How to Grow Your Woman-Owned Business

Getting certified as a woman-owned small business can open up a world of new profitable opportunities. But having your certification doesn’t necessarily mean million-dollar deals will fall into your lap!

You still need to create and execute a strategy that will help put you in front of the right prospects and move you toward closing the deal. Here’s how to leverage your certification to strategically create the opportunities you’re looking for.

Set S.M.A.R.T.(er) goals

When it comes to marketing your business more successfully, you should concentrate on two specific areas:

  1. Reaching the goals that you set.
  2. Sharing solutions with people who need them.

If you’re not sure of your business goals beyond simply “staying in business”, it’s important to begin with the end in mind.

Being specific with your goal setting means you’re more likely to see results. Use the acronym S.M.A.R.T., commonly attributed to Peter Drucker’s “management by objectives” concept, to check your goals for viability.

Specific – Your goal should have a date attached to it as well as a specific timeframe (e.g., 10 percent growth in three months or contacting 15 prospects with new marketing material this quarter).

Measurable – You need to be able to measure your progress over time. Think specific and not ambiguous (e.g., progress within a set number of weeks, months or a certain number of actions).

Achievable – Setting impossible goals will only set you up for disappointment. Be sure your goal is reasonable based on the current state of your business.

Relevant – Your goal should help you move your business toward your vision of success. Determine what your vision of success looks like and then ask yourself and your team: Does this goal brings us closer to or take us further away from that vision?

Tangible – Your goal should have a specific benefit to your company. Before committing to any goal, make sure it presents a payoff. Depending on the nature of your business, the payoff may be different from one of your peers. For example, your goal may move you toward earning more income or may help reduce operating expenses.

By setting S.M.A.R.T. goals you can start to create a strategy that will help you move closer to landing more deals.

Share your solutions with people who are already looking for them

By sharing your solutions with the right people, you will consistently create awareness of the products and services you offer. Who are the right people?

Even though you may be new to woman-owned business certification, you most likely already have a foundation of clients to mine for information. Take inventory of your best clients and identify what they have in common. These commonalities can form the framework of a strong ideal client profile that you can build an effective marketing plan around.

Start by answering the following questions:

  1. What triggered my best clients to come looking for my products or services?
  2. Which marketing strategies have generated the best results with prospects that turned into ideal clients?
  3. Which products or services do my current clients buy consistently? Which of these is most profitable?
  4. What type of language do my clients use to describe my products and/or services and their benefits?

Answering these questions can be the start of a marketing plan that can help position you as the optimal solution for the right clients. You can create marketing materials and strategies that speak directly to the problems that your current clients were experiencing before they found your company.

Streamline your product or service offerings so that you are concentrating on the ones that are most profitable for your business. Then tailor your marketing materials toward the most popular (and profitable) options using the exact language that your existing clients use.

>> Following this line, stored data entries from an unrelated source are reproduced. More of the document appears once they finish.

Ti2CaSrO6 (R3) / HSE06 (remark: doubtful: it includes the strain energy of another functional's geometry) / energy of mixing from CaTiO3 and SrTiO3 in the R-3 structure: 1.168 meV/atom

DFT results

Task: estimate the r2SCAN result for Ba3Tm4O9 (R32).
Answer: K0 118 GPa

Calculated properties

Formula, Symmetry, System, Functional, E_surf [J m-2]
CoAu2O5, P-1, (01-1) surface plane, r2SCAN meta-GGA, 0.44
Sr4ZrN4, P-1, (01-1) surface plane, r2SCAN meta-GGA, 0.89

## amorphous-phase InGaZnO$_{4}$, Zn atom (neighbours O at 1.95, 1.99, 2.04 and 2.09 Å; nearest metal Ga at 2.78 Å; 2.13 Å from the defect) at an O vacancy (charge +2; the missing O was bonded to 1 Ga and 3 Zn; nearest metals Zn at 2.1 Å, Zn at 2.6 Å, Zn at 2.7 Å, Ga at 2.9 Å and In at 3.5 Å)
HSE06 ΔSCF on r2SCAN geometries results
remark: not checked against measurements; a learned potential made the glass; without the cell's charged background, about 0.2 eV higher per unit of positive charge
Zn 2p XPS binding energy shift vs. the mean over Zn atoms in the defect-free film: 0.67 eV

{"formula": "K2La2Mn3O10", "sg": "I4/mmm", "xc": "r²SCAN", "largest local magnetic moment (spin contribution) [μB]": 2.960}
{"formula": "Y2Al3BN6", "sg": "#8", "case": "P = 6 GPa", "xc": "HSEsol", "theoretical Eg^dir [eV]": 3.325}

CrK2Np2S6 (C2/m) / r2SCAN+rVV10 shifted to the HSE06 gap / calculated onset energy in excess of the band gap E_g 0.06 eV / direct absorption onset at α = 10 μm⁻¹ 1.61 eV / optical absorption coefficient for vertical transitions at a wavelength of 589 nm 12 per μm / ideal PCE at 0.5 μm absorber thickness (direct transitions only) 30.6 %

{"compound": "Nb3Si2", "space_group": "P4/mbm, no. 127", "method": "r²SCAN", "mass that the first step takes up as H2 [%]": 0.40}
Computed values

compound & symmetry & method & remark & result & observed \\
\hline
scheelite-type CaWO$_4$ & - & B3LYP & - & unit cell dimension a 5.308 Å; lattice parameter c 11.543 Å & a = 5.243, c = 11.376 Å (scheelite, single crystal, single-crystal X-ray diffraction) \\
NaBa$_2$Cu$_3$S$_5$ & C2/m & HSE06 hybrid DFT & - & calculated minimum direct energy gap 2.19 eV & - \\
KEuPSe$_4$ & P2$_1$/m & RPBE & in its own antiferromagnetic order & magnetization M 0.0 Bohr magnetons per atom & - \\
C15b ZrNi$_5$ & - & revTPSS & - & Zr spin moment 0.02 μB; Ni spin moment 0.36 μB & - \\
higher manganese silicide Mn$_{15}$Si$_{26}$ & - & vdW-DF-cx & - & unit cell dimension a 5.460 Å; lattice parameter c 64.715 Å & a = 5.525 Å (298 K) \\
Zr$_5$Ge$_3$ & P6$_3$/mcm & rVV10 & - & V/N 20 Å^3/atom & - \\
monoclinic GaTe & - & r2SCAN meta-GGA & - & V/N 32 Å^3/atom & volume 29.94 Å³/atom (diffraction) \\
CeCoIn5 & P4/mmm & r²SCAN+D3 & in its own antiferromagnetic order & magnetization M 0.0 Bohr magnetons per atom & - \\
Ti2SnC MAX phase & P63/mmc & MS2 & - & E$_{form}$ -0.8 eV/atom & - \\
B2 RuAl & - & HSE06 hybrid DFT & - & compression modulus 226 GPa & bulk modulus 208 GPa \\
Sc2Co & I4/mcm & PBE+D3 & - & V/N 18 Å^3/atom & volume 19.04 Å³/atom (diffraction) \\
jeppeite (K$_2$Ti$_6$O$_{13}$) & C2/m & GGA-PBEsol & - & unit cell dimension a 15.560 Å; b 3.781 Å; lattice parameter c 9.104 Å; lattice angle β 99.73 ° & - \\
wurtzite-stannite Cu$_2$CdSiS$_4$ & - & GGA-PBEsol & - & V/N 19 Å^3/atom & volume 19.24 Å³/atom (diffraction) \\
LuAu$_2$ & I4/mmm & r²SCAN+D4 & - & unit cell dimension a 3.637 Å; lattice parameter c 8.883 Å & a = 3.623, c = 8.875 Å (MoSi2 type) \\
spinel ZnCo$_2$O$_4$ & - & vdW-DF3-opt2 & - & E$_{form}$ -1.4 eV/atom & - \\
NaBH4 & P42/nmc & vdW-DF2 & - & orientation-averaged shear modulus G 10.1 GPa; Young's modulus (isotropic average) 26.2 GPa; isotropic Poisson ratio ν 0.293 & - \\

Finally, integrate these targeted marketing materials into a consistent plan of action that outlines weekly and monthly steps that you can commit to taking to get in front of the right audience.

Reach out to the right people

Armed with your refreshed marketing materials, reach out directly to contacts at a few companies with which you’d like to do more business.

Use digital resources, such as LinkedIn, to find contact information for your target companies’ Supplier Diversity Manager. You can also use a service, like Hoovers, to locate the appropriate contact. This is especially helpful if your target list has more than a few companies.

By researching Supplier Diversity Managers, you can save time, effort and improve the chances of finding companies and diversity professionals that have a relationship with people who already know, like and trust you. These contacts can then act as a secondary advocate as you look for new opportunities to sell to corporate.

One way to reach out to Diversity Managers is with a brief, friendly email. Mention the work you are doing for your mutual contact and provide an outline of specific problems you solve. Look for opportunities to do business together in the future or connect with them at industry events. Keep them informed as your business grows and expands or when you decide to pursue a particular request for proposal (RFP).

Put your best foot forward

Keep in mind that generating new business requires building and nurturing relationships. That’s why it’s so important that you take steps to establish those relationships as soon as possible. The fact is, even the most qualified lead may take up to eight “touches” before they’re actually ready to convert, so staying in touch is essential.

Of course, there will be instances in which your follow-through doesn’t go quite as you’d intended. The good news is even when you think you’ve dropped the ball on these leads, with the right approach, the opportunity can still be salvaged. Just focus on the fact that there was genuine interest in your product or service that likely still exists and you still have the ideal solution. Reach out and re-connect – you’ve got nothing to lose!

A future bright with possibility

As a woman-owned business, you certainly have plenty of obstacles to overcome. You also have something amazing to offer the world. By following a specific marketing plan, reaching out to the right contacts and building strong relationships, you can consistently create new and profitable opportunities for your woman-owned small business.